### What you should do
Go to the line that contains "Bi -4.315 2.51 12.254" and transcribe from there to the end of the entries, that line and the last one included.

### Data records
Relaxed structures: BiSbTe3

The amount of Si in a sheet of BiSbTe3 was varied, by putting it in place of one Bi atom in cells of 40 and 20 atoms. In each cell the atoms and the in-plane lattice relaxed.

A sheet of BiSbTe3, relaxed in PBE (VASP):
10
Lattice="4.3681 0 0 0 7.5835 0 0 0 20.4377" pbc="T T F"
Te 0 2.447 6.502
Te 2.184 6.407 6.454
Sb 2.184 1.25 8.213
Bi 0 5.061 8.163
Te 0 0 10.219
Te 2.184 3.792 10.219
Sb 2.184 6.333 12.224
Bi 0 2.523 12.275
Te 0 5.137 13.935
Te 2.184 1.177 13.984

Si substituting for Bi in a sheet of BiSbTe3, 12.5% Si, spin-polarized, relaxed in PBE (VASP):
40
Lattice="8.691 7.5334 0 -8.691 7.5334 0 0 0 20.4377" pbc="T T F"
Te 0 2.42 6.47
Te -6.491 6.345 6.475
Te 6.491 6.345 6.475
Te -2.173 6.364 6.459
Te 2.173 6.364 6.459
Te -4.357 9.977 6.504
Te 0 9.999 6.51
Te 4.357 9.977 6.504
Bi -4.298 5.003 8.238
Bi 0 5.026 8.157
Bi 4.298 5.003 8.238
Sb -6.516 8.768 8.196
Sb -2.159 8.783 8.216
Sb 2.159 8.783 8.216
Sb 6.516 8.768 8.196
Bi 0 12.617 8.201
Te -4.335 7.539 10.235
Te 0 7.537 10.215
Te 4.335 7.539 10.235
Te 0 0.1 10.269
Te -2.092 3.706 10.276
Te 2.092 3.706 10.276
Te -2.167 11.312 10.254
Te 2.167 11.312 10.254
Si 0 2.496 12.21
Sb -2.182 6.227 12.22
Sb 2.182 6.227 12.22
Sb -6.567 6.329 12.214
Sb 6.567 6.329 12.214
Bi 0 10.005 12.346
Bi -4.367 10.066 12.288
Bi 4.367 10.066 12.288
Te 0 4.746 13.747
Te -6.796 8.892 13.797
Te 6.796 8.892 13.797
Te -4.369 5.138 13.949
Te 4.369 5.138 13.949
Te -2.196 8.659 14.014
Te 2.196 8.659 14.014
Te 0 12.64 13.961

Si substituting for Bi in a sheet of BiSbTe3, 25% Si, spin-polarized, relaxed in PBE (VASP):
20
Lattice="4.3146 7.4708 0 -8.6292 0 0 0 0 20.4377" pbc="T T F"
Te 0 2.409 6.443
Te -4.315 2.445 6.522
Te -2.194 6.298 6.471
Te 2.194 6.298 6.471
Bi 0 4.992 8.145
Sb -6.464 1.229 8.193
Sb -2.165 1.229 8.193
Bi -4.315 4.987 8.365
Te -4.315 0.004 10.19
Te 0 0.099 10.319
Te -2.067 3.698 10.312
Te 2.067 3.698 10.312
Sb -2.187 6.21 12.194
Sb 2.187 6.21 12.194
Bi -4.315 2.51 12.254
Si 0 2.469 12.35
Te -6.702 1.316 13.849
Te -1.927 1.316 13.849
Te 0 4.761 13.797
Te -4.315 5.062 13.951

### Task answer
Bi -4.315 2.51 12.254
Si 0 2.469 12.35
Te -6.702 1.316 13.849
Te -1.927 1.316 13.849
Te 0 4.761 13.797
Te -4.315 5.062 13.951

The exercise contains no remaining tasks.